That's good to know actually. You should put a review of a specific one up here. Once when I looked into it, was going to cost a lot of money (gratned also a hell of a lot of stamps), hence why I was a bit cheap.
...But also because the vast majority of stamps were this 'European' style (which all of ex-USSR use as well, so Central Asia, too, plus some others), which is so very obvious. (Then some US/Canada plus a few random other places, but most had English or French or Spanish - which again, in my experience, IRCC doesn't worry about except for official docs).

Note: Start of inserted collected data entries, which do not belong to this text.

Relaxed structures: Im-3m W(110) on Fd-3m Si(110)

6 cells of W(110) on 2 of Si(110), with [1-1-1] along [001]; the film is strained by −0.7% and −0.7% in the plane and +0.7% along its normal. The learned potential PET-MAD placed the film on the substrate, for up to three pairs of terminations. DFT then relaxed up to 6 Å on each side of the interface, with the rest of the substrate held and the rest of the film rigid, and the same atoms of each slab alone.

The interface (H4Si48W36), relaxed in r2SCAN+rVV10:
88
Lattice="0 5.431 0 -7.6806 0 0 0 0 50.4" pbc="T T F"
H -7.673 2.223 7.411
H -3.832 2.223 7.411
H -5.749 4.58 7.411
H -1.909 4.58 7.411
Si -5.753 0.02 8.626
Si -1.913 0.02 8.626
Si -7.672 1.355 8.627
Si -3.832 1.355 8.627
Si -7.675 2.723 10.527
Si -3.835 2.723 10.527
Si -5.754 4.077 10.525
Si -1.914 4.077 10.525
Si -5.758 0.004 12.441
Si -1.918 0.004 12.441
Si -7.677 1.359 12.439
Si -3.836 1.359 12.439
Si -3.84 2.716 14.354
Si 0 2.716 14.354
Si -5.76 4.073 14.354
Si -1.92 4.073 14.354
Si -5.76 0 16.274
Si -1.92 0 16.274
Si -3.84 1.358 16.274
Si 0 1.358 16.274
Si -3.84 2.716 18.194
Si 0 2.716 18.194
Si -5.76 4.073 18.194
Si -1.92 4.073 18.194
Si -5.76 0 20.114
Si -1.92 0 20.114
Si -3.84 1.358 20.114
Si 0 1.358 20.114
Si -3.84 2.716 22.034
Si 0 2.716 22.034
Si -5.76 4.073 22.034
Si -1.92 4.073 22.034
Si -5.76 0 23.955
Si -1.92 0 23.955
Si -3.84 1.358 23.955
Si 0 1.358 23.955
Si -0.009 2.722 25.847
Si -1.911 4.065 25.847
Si -3.831 2.725 25.887
Si -5.769 4.062 25.887
Si -5.778 0.033 27.773
Si -3.823 1.321 27.772
Si -0.011 1.387 27.756
Si -1.909 5.398 27.756
Si -0.26 2.513 29.805
Si -1.662 4.27 29.805
Si -3.841 1.89 30.028
Si -5.761 4.891 30.027
W -2.211 2.535 31.837
W -7.391 4.246 31.837
W -7.328 1.494 31.91
W -4.801 3.391 31.883
W -2.274 5.287 31.911
W -4.801 0.675 31.956
W -0.96 0.675 34.121
W -6.083 2.482 34.137
W -0.961 3.391 34.117
W -3.519 4.299 34.137
W -3.514 1.601 34.153
W -6.087 5.18 34.153
W -4.801 0.675 36.387
W -7.361 1.578 36.377
W -2.237 2.486 36.378
W -4.801 3.39 36.382
W -7.365 4.295 36.377
W -2.241 5.202 36.377
W -0.96 0.675 38.628
W -3.521 1.58 38.628
W -6.081 2.486 38.628
W -0.96 3.391 38.628
W -3.521 4.296 38.628
W -6.081 5.201 38.628
W -4.797 0.676 40.866
W -7.357 1.581 40.866
W -2.237 2.487 40.866
W -4.797 3.392 40.866
W -7.357 4.297 40.866
W -2.237 5.202 40.866
W -0.954 0.676 43.033
W -3.514 1.581 43.033
W -6.075 2.487 43.033
W -0.954 3.392 43.033
W -3.514 4.297 43.033
W -6.075 5.202 43.033

The strained slab of Im-3m W(110) alone (W36), relaxed in r2SCAN+rVV10:
36
Lattice="0 5.431 0 -7.6806 0 0 0 0 25.6" pbc="T T F"
W -4.801 0.673 7.234
W -7.362 1.578 7.233
W -2.241 2.483 7.233
W -4.802 3.389 7.234
W -7.362 4.294 7.234
W -2.241 5.199 7.233
W -0.962 0.672 9.414
W -3.522 1.577 9.414
W -6.082 2.483 9.414
W -0.962 3.388 9.414
W -3.522 4.293 9.414
W -6.082 5.198 9.414
W -4.803 0.672 11.68
W -7.363 1.577 11.68
W -2.243 2.483 11.68
W -4.803 3.388 11.68
W -7.363 4.293 11.68
W -2.243 5.198 11.68
W -0.963 0.672 13.926
W -3.523 1.577 13.926
W -6.083 2.483 13.926
W -0.963 3.388 13.926
W -3.523 4.293 13.926
W -6.083 5.198 13.926
W -4.8 0.673 16.165
W -7.36 1.579 16.165
W -2.239 2.484 16.165
W -4.8 3.389 16.165
W -7.36 4.294 16.165
W -2.239 5.199 16.165
W -0.957 0.673 18.332
W -3.517 1.579 18.332
W -6.077 2.484 18.332
W -0.957 3.389 18.332
W -3.517 4.294 18.332
W -6.077 5.199 18.332
Relaxed structures: Ti2NiAl5

Hydrostatic pressure was applied to Ti2NiAl5. The atoms and the lattice relaxed at each pressure.

Ti2NiAl5 (P2), unstable to distortion according to a learned potential, relaxed in r2SCAN (VASP):
{"group": "P2", "cell": {"a": 4.781, "b": 5.533, "c": 4.814, "beta": 108.12}, "sites": [["Al", "1a", 0, 0.9961, 0], ["Al", "1b", 0, 0.2476, 0.5], ["Al", "1c", 0.5, 0.2702, 0], ["Al", "1c", 0.5, 0.7454, 0], ["Al", "1d", 0.5, 0.0051, 0.5], ["Ni", "1a", 0, 0.4935, 0], ["Ti", "1b", 0, 0.7306, 0.5], ["Ti", "1d", 0.5, 0.5113, 0.5]]}

Ti2NiAl5 (P2), unstable to distortion according to a learned potential, relaxed in LDA (SIESTA):
{"group": "P2", "cell": {"a": 4.677, "b": 5.503, "c": 4.754, "beta": 107.22}, "sites": [["Al", "1a", 0, 0.9928, 0], ["Al", "1b", 0, 0.248, 0.5], ["Al", "1c", 0.5, 0.2731, 0], ["Al", "1c", 0.5, 0.7443, 0], ["Al", "1d", 0.5, 0.006, 0.5], ["Ni", "1a", 0, 0.4938, 0], ["Ti", "1b", 0, 0.7272, 0.5], ["Ti", "1d", 0.5, 0.5146, 0.5]]}

Ti2NiAl5 (P2), at 4 GPa, relaxed in PBEsol (VASP):
{"group": "P2", "cell": {"a": 4.679, "b": 5.489, "c": 4.748, "beta": 107.37}, "sites": [["Al", "1a", 0, 0.9937, 0], ["Al", "1b", 0, 0.2478, 0.5], ["Al", "1c", 0.5, 0.2717, 0], ["Al", "1c", 0.5, 0.7451, 0], ["Al", "1d", 0.5, 0.0059, 0.5], ["Ni", "1a", 0, 0.4932, 0], ["Ti", "1b", 0, 0.7288, 0.5], ["Ti", "1d", 0.5, 0.5138, 0.5]]}

Ti2NiAl5 (P2), at 4 GPa, relaxed in LDA (SIESTA):
{"group": "P2", "cell": {"a": 4.62, "b": 5.454, "c": 4.703, "beta": 107.08}, "sites": [["Al", "1a", 0, 0.9937, 0], ["Al", "1b", 0, 0.2471, 0.5], ["Al", "1c", 0.5, 0.2728, 0], ["Al", "1c", 0.5, 0.7455, 0], ["Al", "1d", 0.5, 0.0066, 0.5], ["Ni", "1a", 0, 0.4922, 0], ["Ti", "1b", 0, 0.727, 0.5], ["Ti", "1d", 0.5, 0.515, 0.5]]}

Ti2NiAl5 (P2), at 8 GPa, relaxed in PBEsol (VASP):
{"group": "P2", "cell": {"a": 4.624, "b": 5.443, "c": 4.701, "beta": 107.24}, "sites": [["Al", "1a", 0, 0.9943, 0], ["Al", "1b", 0, 0.2472, 0.5], ["Al", "1c", 0.5, 0.2714, 0], ["Al", "1c", 0.5, 0.7459, 0], ["Al", "1d", 0.5, 0.0063, 0.5], ["Ni", "1a", 0, 0.4922, 0], ["Ti", "1b", 0, 0.7286, 0.5], ["Ti", "1d", 0.5, 0.5141, 0.5]]}

Ti2NiAl5 (P2), at 8 GPa, relaxed in LDA (SIESTA):
{"group": "P2", "cell": {"a": 4.571, "b": 5.408, "c": 4.66, "beta": 107.01}, "sites": [["Al", "1a", 0, 0.9943, 0], ["Al", "1b", 0, 0.2464, 0.5], ["Al", "1c", 0.5, 0.2724, 0], ["Al", "1c", 0.5, 0.7464, 0], ["Al", "1d", 0.5, 0.007, 0.5], ["Ni", "1a", 0, 0.4913, 0], ["Ti", "1b", 0, 0.7269, 0.5], ["Ti", "1d", 0.5, 0.5153, 0.5]]}

Ti2NiAl5 (P2), at 16 GPa, relaxed in PBEsol (VASP):
{"group": "P2", "cell": {"a": 4.531, "b": 5.366, "c": 4.62, "beta": 106.99}, "sites": [["Al", "1a", 0, 0.9951, 0], ["Al", "1b", 0, 0.2462, 0.5], ["Al", "1c", 0.5, 0.2709, 0], ["Al", "1c", 0.5, 0.7471, 0], ["Al", "1d", 0.5, 0.007, 0.5], ["Ni", "1a", 0, 0.4908, 0], ["Ti", "1b", 0, 0.7283, 0.5], ["Ti", "1d", 0.5, 0.5147, 0.5]]}

Ti2NiAl5 (P2), at 16 GPa, relaxed in r2SCAN (VASP):
{"group": "P2", "cell": {"a": 4.568, "b": 5.363, "c": 4.639, "beta": 107.59}, "sites": [["Al", "1a", 0, 0.9973, 0], ["Al", "1b", 0, 0.2447, 0.5], ["Al", "1c", 0.5, 0.2699, 0], ["Al", "1c", 0.5, 0.7486, 0], ["Al", "1d", 0.5, 0.0071, 0.5], ["Ni", "1a", 0, 0.4899, 0], ["Ti", "1b", 0, 0.7295, 0.5], ["Ti", "1d", 0.5, 0.5131, 0.5]]}

Ti2NiAl5 (P2), at 16 GPa, relaxed in LDA (SIESTA):
{"group": "P2", "cell": {"a": 4.485, "b": 5.334, "c": 4.583, "beta": 106.78}, "sites": [["Al", "1a", 0, 0.9951, 0], ["Al", "1b", 0, 0.2455, 0.5], ["Al", "1c", 0.5, 0.2717, 0], ["Al", "1c", 0.5, 0.7476, 0], ["Al", "1d", 0.5, 0.0076, 0.5], ["Ni", "1a", 0, 0.49, 0], ["Ti", "1b", 0, 0.7267, 0.5], ["Ti", "1d", 0.5, 0.5159, 0.5]]}

Relaxed structures: ZrS2

Biaxial strain was applied to ZrS2 in the (010) plane. Positive strain is tensile. The atoms and the rest of the lattice relaxed, so that the only stress is the imposed one.

ZrS2 (P21/c), -1.6% biaxial strain in the (010) plane, relaxed in PBEsol (GPAW):
{"group": "P2_1/c", "cell": {"a": 5.937, "b": 6.415, "c": 6.193, "beta": 99.24}, "sites": [["S", "4e", 0.0866, 0.1241, 0.8021], ["S", "4e", 0.4178, 0.7272, 0.9967], ["Zr", "4e", 0.29, 0.0585, 0.1983]]}

ZrS2 (P21/c), -0.8% biaxial strain in the (010) plane, relaxed in PBEsol (GPAW):
{"group": "P2_1/c", "cell": {"a": 5.985, "b": 6.378, "c": 6.243, "beta": 99.24}, "sites": [["S", "4e", 0.0836, 0.1293, 0.8089], ["S", "4e", 0.4188, 0.7288, 0.9953], ["Zr", "4e", 0.2906, 0.06, 0.2]]}

ZrS2 (P21/c), +0.8% biaxial strain in the (010) plane, relaxed in PBEsol (GPAW):
{"group": "P2_1/c", "cell": {"a": 6.081, "b": 6.299, "c": 6.344, "beta": 99.24}, "sites": [["S", "4e", 0.0775, 0.1416, 0.8234], ["S", "4e", 0.4212, 0.7323, 0.9922], ["Zr", "4e", 0.2917, 0.0625, 0.2034]]}

ZrS2 (P21/c), +1.6% biaxial strain in the (010) plane, relaxed in PBEsol (GPAW):
{"group": "P2_1/c", "cell": {"a": 6.13, "b": 6.26, "c": 6.394, "beta": 99.24}, "sites": [["S", "4e", 0.0747, 0.1476, 0.8299], ["S", "4e", 0.4229, 0.7338, 0.9908], ["Zr", "4e", 0.2917, 0.0632, 0.2046]]}

ZrS2 (P21/c), +1.6% biaxial strain in the (010) plane, other dimensions held, relaxed in PBEsol (GPAW):
{"group": "P2_1/c", "cell": {"a": 6.13, "b": 6.338, "c": 6.394, "beta": 99.24}, "sites": [["S", "4e", 0.0753, 0.1473, 0.8297], ["S", "4e", 0.4249, 0.7339, 0.9904], ["Zr", "4e", 0.2907, 0.0622, 0.2049]]}
Relaxed point defects in K2Na2TlHg2VS8 (P2)

Each is one defect in a periodic cell, named by the atoms that it adds and removes. Nearby atoms may have rearranged, and its site needn't be the most stable one. Unless it was free, the lattice is the bulk crystal's, which may come from another functional.

One interstitial Ag atom (AgHg6K6Na6S24Tl3V3, net moment 1 μB), relaxed in r2SCAN+rVV10 with the lattice free:
49
Lattice="7.5512 0.0394 -7.023 6.874 8.6623 0.0055 19.6928 8.7749 6.9817" pbc="T T T"
S 9.087 2.685 -5.705
S 12.853 5.638 -5.371
S 16.402 7.42 -4.796
S 18.934 9.741 -4.474
Na 7.027 2.746 -3.692
K 10.465 4.56 -3.473
K 17.425 4.663 -3.47
Na 13.994 7.579 -3.487
V 10.638 8.583 -3.485
Na 20.807 11.66 -3.543
V 17.462 8.618 -3.38
S 22.701 9.849 -2.555
S 15.958 9.797 -2.278
S 18.562 7.302 -2.019
S 11.679 7.358 -2.048
S 15.237 5.79 -1.498
S 25.909 11.418 -1.548
S 8.333 5.92 -1.421
S 28.8 14.595 -1.376
S 5.472 2.777 -1.302
S 19.031 11.634 -1.325
Ag 17.348 8.737 -0.359
Hg 23.876 11.217 -0.276
K 20.778 8.916 -0.156
Tl 27.317 13.003 -0.14
Hg 3.496 2.547 -0.004
Tl 6.835 4.487 -0.013
Tl 13.662 4.544 -0.01
Hg 10.251 6.117 0.035
K 13.663 8.806 0.095
Hg 17.117 11.595 0.075
Hg 30.691 14.776 0.109
Hg 16.968 5.85 0.266
S 22.026 11.543 1.223
S 15.17 11.621 1.402
S 12.112 5.793 1.537
S 25.754 13.881 1.647
S 18.135 9.338 1.958
S 15.519 7.157 2.113
S 29.202 16.092 2.17
S 24.955 9.688 2.284
Na 19.958 11.026 3.133
Na 26.719 15.973 3.264
Na 13.285 7.648 3.521
V 16.634 8.504 3.472
K 23.318 13.126 3.632
S 22.062 9.953 4.569
S 24.563 15.95 4.933
K 19.766 8.798 6.892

And to be fair to IRCC - even though they have these strict written requirements - they never actually asked us to translate any of these (when we submitted the scans with the PR app and then citizenship).
So overall I agree with
@abff08f4813c - they do write the rules more strictly than they seem to apply them in practice. I'm sure - for example - none of the visa offices in Latin America will make you get translations of simple docs (in practice); and I know the regional offices that deal with Russian apps (ex-USSR too) have staff that can read/decipher basic stuff.
As always - YMMV; it's the responsbility of the applicant and they can ask you to get anything translated. But in practice, it's not quite as strict as the regs (except for truly 'official' docs).
My understanding would be as
@abff08f4813c put it - if it's a card that has to be used with a passport, no good standalone, it's not a travel doc. IMO.